By Army Staff Sgt. Jennifer D. Atkinson
Texas Military Forces

DENISON, Texas, Dec. 10, 2013 – Citizen-soldiers with the Texas Army National Guard’s 176th Engineer Brigade provided support to state and local officials during Winter Storm Cleon, as named by the National Weather Service, in north Texas Dec. 5-9.

Click photo for screen-resolution image
Texas Army National Guard members from the 236th Engineer Company, 176th Engineer Brigade take to the road to help fellow Texans during Winter Storm Cleon on Dec. 6, 2013. Texas Army National Guard photo by Staff Sgt. Jennifer D. Atkinson
  

(Click photo for screen-resolution image);high-resolution image available.

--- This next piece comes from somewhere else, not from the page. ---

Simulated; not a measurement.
{"formula": "PbSe", "space_group": "Fm-3m", "property": "point defect", "of": {"defect": "F on Se's site"}, "method": {"name": "r²SCAN+rVV10 supercell at one k-point, searched from several starting structures in PBEsol, corrected for its size, and set against HSE06's band edges, with the energies of the states that are stable or nearly so from a larger supercell of 128 atoms", "program": "VASP 6.6.1, with our DFT code for the band edges and the permittivity, and pydefect 0.10.1 for the correction", "known_error": "Twenty donors' levels were 0.15 eV from measured ones on average, but the seven deeper than 0.1 eV were 0.4 off and the worst 1.4; formation energies were 0.5 eV off for Schottky and Frenkel pairs, nearly all in halides, and a like calculation of neutral oxygen vacancies was 0.8 eV off; those tests had no larger supercell."}, "notes": ["Charges from +1 to −1 were calculated, in a supercell of 54 atoms whose images lie 13.0 Å apart. There, at one mean-value k-point, away from Γ, VASP relaxed seven defect structures with PBEsol, and then, with r²SCAN+rVV10, the best at each charge that the defect held. A relaxation stops, often at its first step in the second functional, once it is predicted to gain under 4 meV more in the first or 8 meV in the second, and that gain is counted. One that runs out of steps may have up to 50 meV left. The size correction (after Kumagai and Oba) uses a static permittivity of over 200.", "F₂ is taken as no richer than at 1000 K and 1 bar, and all else is at 0 K.", "A DX centre isn't ruled out, since the search has missed that deep state of charge −1 in other such donors. Only the nearest neighbours are listed, so longer bonds may be left out.", "The remaining notes are on the crystal's structure and ground state.", "Without spin–orbit coupling, the gap in r²SCAN+rVV10 of a compound of Pb, Bi or Po can be far wider than the real one, as it is in PbTe and Bi₂Te₃.", "With spin–orbit coupling a gap in r²SCAN+rVV10 is usually too narrow, so it needn't be nearer the real one than the gap without."], "values": {"host_band_gap_eV": 0.72, "stable_charges": [1, 0], "further_charges_may_be_stable": true, "transition_levels": [{"charges": "+1/0", "above_valence_band_eV": 0.72, "below_conduction_band_eV": 0.0, "kind": "shallow donor"}], "formation_energy_with_fermi_level_at_valence_band_top_eV": {"+1": 0.29, "0": 1.01}, "formation_energy_with_fermi_level_in_mid_gap_eV": 0.65, "growth_for_these_energies": {"favours_the_defect": "most", "chemical_potentials_from_elements_at_0_K_eV": {"F": -3.89, "Se": -1.34}, "in_equilibrium_with": ["elemental Pb", "solid PbF₂ from the Materials Project"]}}, "structure": {"cell": {"a": 6.14}, "sites": [["Pb", "4a", 0, 0, 0], ["Se", "4b", 0.5, 0.5, 0.5]], "relaxed_in": "r²SCAN+rVV10", "starting_structure": "a measured one from the Crystallography Open Database"}, "ground_state": {"method": "r²SCAN+rVV10", "program": "our DFT code", "energy_above_hull_meV_per_atom": 0, "magnetic_order": "none"}, "notes_on_the_results": {"notes": ["Aligned by the mean electrostatic potential, HSE06's valence-band top lies 0.11 eV below r²SCAN+rVV10's, and its conduction-band bottom 0.04 eV above r²SCAN+rVV10's, whose gap is 0.57 eV with the supercell's settings. Spin–orbit coupling is left out, and may narrow that gap by up to about 1 eV. Unless it is said below, a deep level stays put while those edges move, so its depth changes by that edge's shift.", "With r²SCAN+rVV10, VASP also relaxed the states that are stable or nearly so in a larger supercell, of 128 atoms whose images lie 17.4 Å apart, and corrected them likewise. That changed their energies by −0.03 eV at +1. The results include those changes, while the structures and any other state's energy are the first cell's. Counting from the valence-band top, the first cell alone gave (+1/0) shallow, under 0.01 eV from the conduction-band bottom by a hydrogen-like model.", "The level (+1/0) is shallow: no deeper state of its electron was found by a search that began in PBEsol, and a hydrogen-like model with a calculated band mass of 0.17 free-electron masses binds it by under 0.01 eV.", "At a charge of +1, it has 3 Pb at 2.51 to 2.60 Å, where Se had 6 Pb at 3.07 Å, and lies 0.9 Å off the site.", "The remaining notes are on the crystal's structure and ground state.", "An estimate puts this formula's other structure higher. It rests on a stored DFT result in our DFT code's r²SCAN+rVV10."]}, "run_times": {"this_property": ["Our DFT code, r²SCAN single point, 2 runs (2 atoms): 3 s (6×6×6 k-mesh) and 5 s (9×9×9 k-mesh) on 4 vCPUs.", "Our DFT code, r²SCAN single point with band energies, 3 runs (2 atoms, 7×7×7 k-mesh): from 3 s (bands at 3 k-points) to 5 s (bands at 4 k-points) on 4 vCPUs, summing to 13 s.", "Our DFT code, HSE06 single point (2 atoms, 6×6×6 k-mesh): 5 s on 16 vCPUs (AMD EPYC).", "Our DFT code, r²SCAN DFPT Γ-point phonons, permittivity and Born charges with their ground state (2 atoms, 9×9×9 k-mesh, 9×9×9 k-mesh for the density and further k-points of its own for the field's response): 30 s on 4 vCPUs (Intel Xeon).", "Our DFT code, r²SCAN DFPT Γ-point phonons with their ground state (2 atoms, 14×14×14 k-mesh): 6 s on 16 vCPUs (AMD EPYC).", "pydefect, finite-size charge corrections, 7 runs: 2 s each on 4 vCPUs, summing to 14 s.", "Its runs, timed or not, include those on the perfect crystal, and any on an element, but not those behind its hull of competing phases."]}}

At the request of Gov. Rick Perry, about 50 members of the Grand Prairie-based brigade suited up in cold-weather gear and headed out in Humvees and Light Medium Tactical Vehicles to help preposition state assets as the storm approached. Soldiers were stationed along the major highways here, as well as in Wichita Falls.

Preliminary reports from the Texas Military Forces Joint Operations Center indicate the deployed soldiers aided more than 120 stranded vehicles, conducted more than 225 welfare checks and assisted with the setup of a Red Cross shelter in Valley View, near Wichita Falls.

“We had a great response when the call went out,” said Army 2nd Lt. Clayton Harrison, an engineer with the brigade’s Lewisville-based 236th Engineering Company. “We were ready to move out less than 12 hours after we got notified that we'd be responding to this storm.”

Although no one was quite certain what the storm would bring, Harrison said he and his soldiers were in contact with the Texas Department of Public Safety.

“According to DPS, we'll assist in vehicle recovery, especially if they end up shutting down the highway,” he said.

On Dec. 6, when the storm had come and gone, the real scope of the job ahead was revealed to Harrison and his soldiers. Although the storm had not dropped much snow on the area, it was the ice underneath that proved to be the biggest challenge for motorists.

“We're from Boise and thought this would be no big deal,” said Jonathan Bilger, a motorist who was passing through to visit family. “We get the snow all the time, but the ice, that's harder to deal with. We're just sliding around like a hockey puck.”

With traffic flow a top priority, members of the Texas Military Forces conducted 24-hour-a-day operations monitoring and assisting citizens along Highways 75, 82, 380 and Interstate 35 near Denison. Simultaneously, personnel from the 840th Engineer Company monitored flow on the icy and slushy roadways of Highways 281, 181, Interstate 35 East and West, and I-20, near Weatherford and Denton.

“Those guys are great,” said Bilger, as he gestured toward several of the soldiers hooking up chains to tow a stranded 18-wheeler. “They're out here helping out, when most of us are just trying to figure out how to get home.”

This view was also shared by the soldiers’ leadership as well.

“These men and women are the epitome of what the Texas Military Forces stands for,” said Army Col. Patrick Hamilton, commander of domestic operations for the Texas Military Forces. “These citizen-soldiers volunteered their time, at a moment's notice, to serve their fellow citizens during a time of need.”

Hamilton added, “It's situations like this that show the caliber of our service members and their ‘Always Ready, Always There’ mentality.”